### Required action
Every line of the listing below needs to be reproduced exactly.

### Task inputs
-- Opening Marker --

Computed values

Crystal	Case	Method	Remark	new O-C bond length in the product [Å]
a-SiO2 surface at a coverage of 4.1 F nm⁻²	etch step (*O)SiF3 + CHF3(g) → *OCHF2 + SiF4(g) (CHF3 breaking the last Si-O back bond; once the site has reacted with 1 HF), at the Si that starts bonded to F at 1.56, F at 1.57, F at 1.57 and O at 1.61 Å, whose 1.61 Å bond breaks, 1.45 nm² cell	r2SCAN+rVV10	one patch of a glass that a learned potential made; one site of one small amorphous model; the surface is metastable, as it has a lower form	1.37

Computed values

Calculations on the (001) face of orthorhombic strontium zirconate (No. 62) (5.8 Å film) with GGA-PBEsol yield an ionization potential of 5.39 eV.

Calculations on the (110) face of orthorhombic SnSSe (No. 74) (10.6 Å film) with GGA-PBEsol yield an ionization potential of 5.82 eV.

Calculations on a two-dimensional crystal of monoclinic Mo2Se3Te (No. 8) (2 layers) with GGA-PBE (remark: doubtful) yield an ionization potential of 4.53 eV.

With GGA-PBEsol, we obtain for the (100) face of tetragonal K2Na3Cl5 (No. 139) (4.2 Å film) an ionization potential of 6.29 eV.

Calculations on the (11-20) face of rhombohedral PbCdTe2 (No. 166) (4.5 Å film) with DFT-LDA yield an ionization potential of 5.11 eV.

Calculations on the (110) surface of zinc-blende GaAs (F-43m) (16.3 Å film) with PBE0@PBE yield an ionization potential of 5.61 eV. When the (110) surface of GaAs (F-43m) is measured, the ionisation energy is 5.47 eV ((110) face).

Calculations on the (10-10) surface of wurtzite MgSe (P63mc) (14.6 Å film) with PBE+D3(BJ) yield an ionization potential of 6.21 eV.

With GGA-PBE, we obtain for a two-dimensional crystal of BiSbSe2Te an ionization potential of 5.66 eV.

-- Closing Marker --

### Exercise result
Computed values

Crystal	Case	Method	Remark	new O-C bond length in the product [Å]
a-SiO2 surface at a coverage of 4.1 F nm⁻²	etch step (*O)SiF3 + CHF3(g) → *OCHF2 + SiF4(g) (CHF3 breaking the last Si-O back bond; once the site has reacted with 1 HF), at the Si that starts bonded to F at 1.56, F at 1.57, F at 1.57 and O at 1.61 Å, whose 1.61 Å bond breaks, 1.45 nm² cell	r2SCAN+rVV10	one patch of a glass that a learned potential made; one site of one small amorphous model; the surface is metastable, as it has a lower form	1.37

Computed values

Calculations on the (001) face of orthorhombic strontium zirconate (No. 62) (5.8 Å film) with GGA-PBEsol yield an ionization potential of 5.39 eV.

Calculations on the (110) face of orthorhombic SnSSe (No. 74) (10.6 Å film) with GGA-PBEsol yield an ionization potential of 5.82 eV.

Calculations on a two-dimensional crystal of monoclinic Mo2Se3Te (No. 8) (2 layers) with GGA-PBE (remark: doubtful) yield an ionization potential of 4.53 eV.

With GGA-PBEsol, we obtain for the (100) face of tetragonal K2Na3Cl5 (No. 139) (4.2 Å film) an ionization potential of 6.29 eV.

Calculations on the (11-20) face of rhombohedral PbCdTe2 (No. 166) (4.5 Å film) with DFT-LDA yield an ionization potential of 5.11 eV.

Calculations on the (110) surface of zinc-blende GaAs (F-43m) (16.3 Å film) with PBE0@PBE yield an ionization potential of 5.61 eV. When the (110) surface of GaAs (F-43m) is measured, the ionisation energy is 5.47 eV ((110) face).

Calculations on the (10-10) surface of wurtzite MgSe (P63mc) (14.6 Å film) with PBE+D3(BJ) yield an ionization potential of 6.21 eV.

With GGA-PBE, we obtain for a two-dimensional crystal of BiSbSe2Te an ionization potential of 5.66 eV.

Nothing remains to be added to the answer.